Something else you need to consider is whether you need a “church and state” clause to your content and your commerce. Basically, you should think about if your brand could benefit from pairing content and commerce together in one place to complement one another or if they should be separated entirely.
Your editorial calendar
You have the maps drawn up for the new addition to your marketing team; now it’s time to map out when you’re building what. The easiest way to keep track of your content marketing is to maintain an editorial and social media calendar. A simple but essential tool for all bloggers, publishers, editors, and writers, these calendars are fantastic tools to align your short- and long-term content marketing goals. A marketing calendar with key seasonal dates, industry events, and other general dates can go a long way for your strategy.

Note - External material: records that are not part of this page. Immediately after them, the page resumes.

Relaxed structures: Co8Ge

In Co8Ge, every Co atom was replaced by Mn, Ru, Rh or Ir. Each began in the structure of Co8Ge, and the atoms and the lattice relaxed within its symmetry.

Co8Ge (I4/mmm), spin-polarized, relaxed in PBEsol (Quantum ESPRESSO):
{"group": "I4/mmm", "cell": {"a": 7.399, "c": 3.488}, "sites": [["Co", "8h", 0.1715, 0.1715, 0.5], ["Co", "8i", 0, 0.3395, 0], ["Ge", "2a", 0, 0, 0]]}

Mn8Ge (I4/mmm), relaxed in PBEsol (Quantum ESPRESSO):
{"group": "I4/mmm", "cell": {"a": 7.422, "c": 3.501}, "sites": [["Ge", "2a", 0, 0, 0], ["Mn", "8h", 0.176, 0.176, 0.5], ["Mn", "8i", 0, 0.3435, 0]]}

Ru8Ge (I4/mmm), relaxed in PBEsol (Quantum ESPRESSO):
{"group": "I4/mmm", "cell": {"a": 8.018, "c": 3.78}, "sites": [["Ge", "2a", 0, 0, 0], ["Ru", "8h", 0.1729, 0.1729, 0.5], ["Ru", "8i", 0, 0.3401, 0]]}

Rh8Ge (I4/mmm), relaxed in PBEsol (Quantum ESPRESSO):
{"group": "I4/mmm", "cell": {"a": 8.027, "c": 3.801}, "sites": [["Ge", "2a", 0, 0, 0], ["Rh", "8h", 0.1671, 0.1671, 0.5], ["Rh", "8i", 0, 0.3334, 0]]}

Ir8Ge (I4/mmm), relaxed in PBEsol (Quantum ESPRESSO):
{"group": "I4/mmm", "cell": {"a": 8.113, "c": 3.864}, "sites": [["Ge", "2a", 0, 0, 0], ["Ir", "8h", 0.1699, 0.1699, 0.5], ["Ir", "8i", 0, 0.3316, 0]]}

Mn8Ge (I4/mmm), held on the lattice of Co8Ge, relaxed in PBEsol (Quantum ESPRESSO):
{"group": "I4/mmm", "cell": {"a": 7.4, "c": 3.488}, "sites": [["Ge", "2a", 0, 0, 0], ["Mn", "8h", 0.1757, 0.1757, 0.5], ["Mn", "8i", 0, 0.3432, 0]]}

Relaxed structures: HfNI

In a sheet of HfNI, every I atom was replaced by Cl or Br. Each began in the structure of HfNI, and the atoms and the in-plane lattice relaxed within its symmetry.

A sheet of HfNI, relaxed in PBE (VASP):
6
Lattice="-3.7048 0 0 1.8524 -3.2085 0 0 0 19.9191" pbc="T T F"
I -1.852 -1.069 6.483
Hf 0 -2.139 8.694
N 0 0 9.088
N 0 -2.139 10.831
Hf 0 0 11.225
I -1.852 -1.069 13.436

A sheet of HfNBr, relaxed in PBE (VASP):
6
Lattice="-3.6253 0 0 1.8127 -3.1396 0 0 0 19.4604" pbc="T T F"
Br -1.813 -1.047 6.45
Hf 0 -2.093 8.44
N 0 0 8.865
N 0 -2.093 10.595
Hf 0 0 11.02
Br -1.813 -1.047 13.01

Relaxed surfaces of BiLiO4H2 (C2/m)

Miller indices refer to the conventional cell with roughly a = 9.7 Å, b = 3.3 Å, c = 5.4 Å, beta = 96.3°. A slab's termination, or an adsorbate's site, needn't be the most stable one. Unless it was free, the lattice is the bulk crystal's, which may come from another functional.

A (100) slab (3 Bi, 6 H, 3 Li and 12 O atoms), relaxed in r2SCAN+D4:
24
Lattice="3.2039 0 0 0 5.471 0 0 0 27.9501" pbc="T T F"
H 0 3.763 7.241
O 1.602 0.817 8.134
O 0 3.621 8.194
Bi 0 0.017 9.24
Li 1.602 2.724 9.243
O 0 1.846 10.288
O 1.602 4.609 10.33
H 0 1.647 11.254
H 1.602 4.094 11.965
O 0 1.096 12.876
O 1.602 3.893 12.932
Bi 1.602 0.25 13.975
Li 0 2.986 13.975
O 1.602 2.079 15.018
O 0 4.875 15.074
H 1.602 1.878 15.986
H 0 4.325 16.696
O 1.602 1.363 17.62
O 0 4.126 17.663
Bi 0 0.484 18.71
Li 1.602 3.248 18.707
O 0 2.351 19.757
O 1.602 5.155 19.816
H 0 2.209 20.709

Now, your editorial and social calendar do not have to be filled out just yet, but you do need to have some kind of system in place to keep track of when blog posts go live and when and where you are promoting them. An ideal calendar should include:
- Publish dates
- Article headlines
- Channel you are publishing to
- The status of any given piece
- Important industry dates, calendar events, holidays, etc.
You can download our editorial calendar template here.
Your social audience
Creating content is the first step; distributing it is the second. In order for your content to stand a chance, you need to get it in front of eyeballs and there are billions of them on social media platforms.
If your brand has other marketing departments, they’ll be able to guide you through the world of social media. If not, there are three things you must do.
- Choose a social media scheduler to keep track of your posts. Hootsuite or Buffer are popular choices and have freemium models.
- Curate content into your social media. Try these tools.
- Determine the ratio of paid vs. organic posts in your social media calendar. Circling back to your budget and audience, this is where you research which platforms are best for your budget and your audience. If your target audience isn’t on Facebook, don’t spend money on paid posts in Facebook.
Your metrics for success
Finally, you’ll need to set up the appropriate metrics on your site so you can track what’s working and what isn’t. This is where a Google account comes in handy. Set up Google Analytics so you can monitor the traffic coming to your site. It’s important to set parameters and markers for success and understand your data. Or take it to the next level and use a content marketing service like Quietly to measure the performance of your content a) against the entire content marketing funnel, and b) consistently across all of your company’s departments.
If you’ve carefully gone over your reasons for doing this, who you’re hoping to attract to your blog, how much money you can spend on this, where you will put the content, how you will schedule distribution of content and social, and have made steps to track metrics, you’re in great shape. Now all you need is a stellar content marketing team in place.